The idea to create the campus initiative began to take shape in November 2015 when former Provost Dr. Steve Oldham called a small group of faculty and staff together to discuss how to help students think more intentionally about purpose and vocation. The vision was to help enable graduates of UMHB to live meaningful lives that fulfill the will of God and contribute to the common good.
“Through Vocaré, we want to help foster a campus culture of meaningful life exploration,” said Dr. Vassar, provost and senior vice president for academic affairs. “The goals of the initiative also include training faculty and staff to engage students in conversations that explore life purpose, providing opportunities for students to explore and experience potential life callings, and shaping our curriculum to help students consider the spiritual, moral, and societal commitments that produce meaningful lives.”
In the Fall of 2019, the Vocaré initiative was awarded a NetVUE grant, which was used to create workshops and trainings for staff and faculty. “There is much enthusiasm for the initiative and a growing awareness of its goals across the campus,” Carrell said.
According to a UMHB Freshman Seminar report that year, 68.9 percent of students moderately or strongly agreed that they have a specific calling in life.
“It is clear that the majority of first-year students are at least receptive to the language of ‘calling,’” Carrell said. “From this, we know it’s prudent that we give them regular opportunities to identify and reflect on their own personal strengths and gifts.”
Yvette Shackelford, assistant to the vice president for student life, said working alongside students and helping them see their gifts and talents has given her own life and work meaning and purpose.
“I love helping give students a sense of direction,” she said. “I love to serve other people and work alongside the students and see them happy. That truly makes me very happy.”

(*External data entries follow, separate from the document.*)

Computed values

With r2SCAN+rVV10 shifted to the HSE06 gap, we obtain for As₂Cs₂Ni (Cmcm) a n_∞ of 2.66, an ion-clamped dielectric constant of 7.09, a real part of the complex refractive index at 589 nm of 3.70, a birefringence Δn at long wavelengths of 0.258, an optical birefringence at 589 nm of 1.279 and a lowest photon energy with direct absorption coefficient α_dir ≥ 1 μm⁻¹ of 1.78 eV.
With r2SCAN+rVV10 shifted to the HSE06 gap, we obtain for CrSe₄U (P2/m) a n_∞ of 2.98, an ion-clamped dielectric constant of 8.90, a real part of the complex refractive index at 589 nm of 3.63, a birefringence Δn at long wavelengths of 0.535, an optical birefringence at 589 nm of 1.013 and a lowest photon energy with direct absorption coefficient α_dir ≥ 1 μm⁻¹ of 1.81 eV.
Calculations on Br₄Cl₂Rb₂W (C2/m) with r2SCAN+U+rVV10 shifted to the HSE06 gap yield a n_∞ of 2.00, an ion-clamped dielectric constant of 3.99, a real part of the complex refractive index at 589 nm of 2.16, a birefringence Δn at long wavelengths of 0.025, an optical birefringence at 589 nm of 0.102 and a lowest photon energy with direct absorption coefficient α_dir ≥ 1 μm⁻¹ of 1.53 eV.
Calculations on KNa₅Se₃ (Cmcm) with r2SCAN+rVV10 shifted to the HSE06 gap yield a n_∞ of 1.94, an ion-clamped dielectric constant of 3.75, a real part of the complex refractive index at 589 nm of 2.04, a birefringence Δn at long wavelengths of 0.008, an optical birefringence at 589 nm of 0.012 and an Abbe number V_d of 10.
With r2SCAN shifted to the HSE06 gap, we obtain for C₂KO₆Sc (R3̄) a n_∞ of 1.64, an ion-clamped dielectric constant of 2.69, a real part of the complex refractive index at 589 nm of 1.66, a birefringence Δn at long wavelengths of 0.184, an optical birefringence at 589 nm of 0.194 and an Abbe number V_d of 50.
With r2SCAN+rVV10 shifted to the HSE06 gap, we obtain for C24H26Co (P-1) a n_∞ of 1.82, an ion-clamped dielectric constant of 3.30, a real part of the complex refractive index at 589 nm of 1.90, a birefringence Δn at long wavelengths of 0.246, an optical birefringence at 589 nm of 0.323 and a lowest photon energy with direct absorption coefficient α_dir ≥ 1 μm⁻¹ of 2.66 eV.
With r2SCAN shifted to the HSE06 gap, we obtain for FrNaO₄S (P2₁/m) a n_∞ of 1.57, an ion-clamped dielectric constant of 2.46, a real part of the complex refractive index at 589 nm of 1.58, a birefringence Δn at long wavelengths of 0.007, an optical birefringence at 589 nm of 0.007 and an Abbe number V_d of 75.
Calculations on C₁₄H₁₆CdN₁₀O₈ (P1̄) with r2SCAN+rVV10 shifted to the HSE06 gap yield a n_∞ of 1.78, an ion-clamped dielectric constant of 3.18, a real part of the complex refractive index at 589 nm of 1.84, a birefringence Δn at long wavelengths of 0.526, an optical birefringence at 589 nm of 0.613 and an Abbe number V_d of 18.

Dr. William “Bill” Tanner also finds meaning and purpose in his work as a professor and department chair of computer science, engineering, and physics. He is excited to share the initiative with his students to help them on their journeys to find “calling.”
“I have always felt that there is a need for folks to be able to work with students in a way that they can become aware of their potential and to achieve that,” Tanner said. “I really enjoy being a part of that process.”
Even though someone’s calling may evolve and change as they get older and go through life, Carrell says the process is essentially about discernment.
“It’s our hope that while at UMHB students will listen thoughtfully, read broadly, and think deeply about calling,” he said. “So when they discover their gifts, develop their talents, and explore their passions, they can go out and make a difference in the world.”